During observations of Jupiter's aurora, a team of researchers that included staff from Southwest Research Institute (SwRI) discovered a rapidly evolving, extraordinarily bright flare. The observations, taken at far-ultraviolet wavelengths, were made using the Hubble Space Telescope Imaging Spectrograph. This is the first time such an intense and short-lived auroral emission has been reported.
Auroras develop on Earth when the solar wind interacts with the magnet-osphere, the magnetic field surrounding the planet and containing charged particles. The auroras on Jupiter--the most powerful in the solar system--are fed largely by energy extracted from planetary rotation. Evidence suggests the solar wind may contribute to their formation as well.
As described in a recent issue of Nature, the team observed a rapidly intensifying, flare-like auroral emission at latitudes between 60° and 70° during the second of four auroral observations recorded Sept. 21, 1999. Within seconds, the intensity of the emission increased by a factor of 30 and then decreased on a similar time scale.
The flare, which stretched several thousand kilometers across, reached a peak brightness of 37 megaRayleighs (MR). Other auroral emissions remained virtually unchanged in intensity and morphology during the flare event.
A similar event, although shorter-lived and less intense than the flare, also occurred during the first observation. It reached a maximum brightness of 17 MR. No unusual flares were seen in the third and fourth observations.
"The flare is far brighter than anything we've seen before at Jupiter," said Dr. Randy Gladstone, a staff scientist in the SwRI Space Science and Engineering Division. "The amount of energy released is comparable to an atomic bomb blast."
The team used models to locate the magnetospheric source region of the charged particles that triggered the flare, but the nature and cause of the disturbance is not known. One possible explanation involves solar wind pressure pulses hitting the jovian magnetosphere.
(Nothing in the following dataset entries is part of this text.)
First-principles data

Task: estimate the PET-MAD-S 1.6 (machine-learned potential) result for hexagonal ZrHfN$_{2}$ [#187] (-1% strain applied along the [0001] axis).
Answer: energy relative to the unstrained cell 1.636 meV/atom and uniaxial stress, positive in tension -4.627 GPa

Task: estimate the GGA-PBEsol result for MgZnO2 [Cm] (+2% biaxial strain in the (010) plane, other dimensions held).
Answer: energy relative to the unstrained cell 7.106 meV/atom and mean in-plane stress, positive in tension 5.295 GPa

Task: estimate the GGA-PBEsol result for tetragonal Zr$_{2}$SrBaO$_{6}$ [#123] (+1% biaxial strain parallel to (001)).
Answer: energy relative to the unstrained cell 3.007 meV/atom and mean in-plane stress, positive in tension 3.561 GPa

Q: What does PET-OMat-S+D3(BJ) (machine-learned potential) give for hexagonal WS$_{2}$ [#194] (+0.5% biaxial strain parallel to (0001))?
A: The energy relative to the unstrained cell is 0.744 meV/atom and the mean in-plane stress, positive in tension is 1.335 GPa.

Q: What does SevenNet-0 (machine-learned potential) give for tetragonal WCuSr$_{2}$O$_{6}$ [#87] (+1.5% strain applied along the [100] axis)?
A: The energy relative to the unstrained cell is 1.198 meV/atom and the uniaxial stress, positive in tension is 1.949 GPa.

Task: estimate the GGA-PBEsol result for monoclinic AlGa$_{5}$N$_{2}$P$_{4}$ [#8] (-2% strain applied along the [010] axis).
Answer: energy relative to the unstrained cell 3.475 meV/atom and uniaxial stress, positive in tension -3.312 GPa

Q: What does GGA-PBE give for tetragonal GaInSc$_{3}$N$_{5}$ [#107] (+1% strain along [001], no Poisson relaxation)?
A: The energy relative to the unstrained cell is 1.038 meV/atom and the uniaxial stress, positive in tension is 2.800 GPa.

Task: estimate the PET-OMat-S+D3(BJ) (machine-learned potential) result for monoclinic GeSi$_{3}$O$_{8}$ [#5] (-2% biaxial strain parallel to (100)).
Answer: energy relative to the unstrained cell 1.612 meV/atom and mean in-plane stress, positive in tension -0.962 GPa

Task: estimate the PBE+D3(BJ) result for Ga4TeSe2S [R3m] (+4.5% biaxial strain in the (0001) plane, other dimensions held).
Answer: energy relative to the unstrained cell 30.59 meV/atom and mean in-plane stress, positive in tension 4.090 GPa

Task: estimate the Tersoff (force field) result for orthorhombic SiC [#38] (+3% biaxial strain parallel to (001)).
Answer: energy relative to the unstrained cell 21.98 meV/atom and mean in-plane stress, positive in tension 10.64 GPa

Task: estimate the GGA-PBEsol result for cubic LaAlO3 [Pm-3m] (+3.38% shear strain between [001] and [110]).
Answer: energy relative to the unstrained cell 6.107 meV/atom and shear stress 5.415 GPa

Task: estimate the SevenNet-l3i5 (machine-learned potential) result for orthorhombic Pt$_{3}$Cs$_{2}$S$_{2}$Se$_{2}$ [#42] (+3% strain along [100], no Poisson relaxation).
Answer: energy relative to the unstrained cell 4.063 meV/atom and uniaxial stress, positive in tension 1.419 GPa

Q: What does GGA-PBE give for Hf2ZrTiO8 [C2/m] (-2.25% biaxial strain in the (001) plane, other dimensions held) (remark: doubtful)?
A: The energy relative to the unstrained cell is 20.61 meV/atom.

Q: What does LAK give for rhombohedral Sn$_{2}$SSe [#166] (-1.5% biaxial strain parallel to (11$\bar{2}$0))?
A: The energy relative to the unstrained cell is 3.643 meV/atom and the mean in-plane stress, positive in tension is -1.432 GPa.

Task: estimate the GGA-PBEsol result for monoclinic NbYO$_{4}$ [#14] (-1.2% biaxial strain parallel to (001)).
Answer: energy relative to the unstrained cell 3.551 meV/atom and mean in-plane stress, positive in tension -3.438 GPa

Q: What does PET-OMAD-S (machine-learned potential) give for tetragonal TiHfSr$_{2}$O$_{6}$ [#123] (-1% biaxial strain parallel to (001))?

Propagation of solar wind data from the Solar Wind Electron Proton Alpha Monitor (SWEPAM) on the Advanced Composition Explorer (ACE) spacecraft showed a series of sharp rises in the solar wind dynamic pressure at the orbit of Jupiter near the time researchers observed the flare. Previous studies have shown a correlation between changes in solar wind pressure and changes in the intensity of auroral emissions at both infrared and radio wavelengths.
More recent data from coordinated Cassini, Hubble Space Telescope and Galileo observations taken in December 2000 provide near-simultaneous monitoring of solar wind conditions, auroral activity and magnetospheric conditions around Jupiter and are now being analyzed.
"We expect the data from these observations to give us some insight into whether or not the solar wind plays a role in transient events like the one we saw," said coauthor Dr. Bill Lewis, also of SwRI. The data could also yield dramatic new insights into jovian auroral phenomena overall and the underlying magnetospheric processes.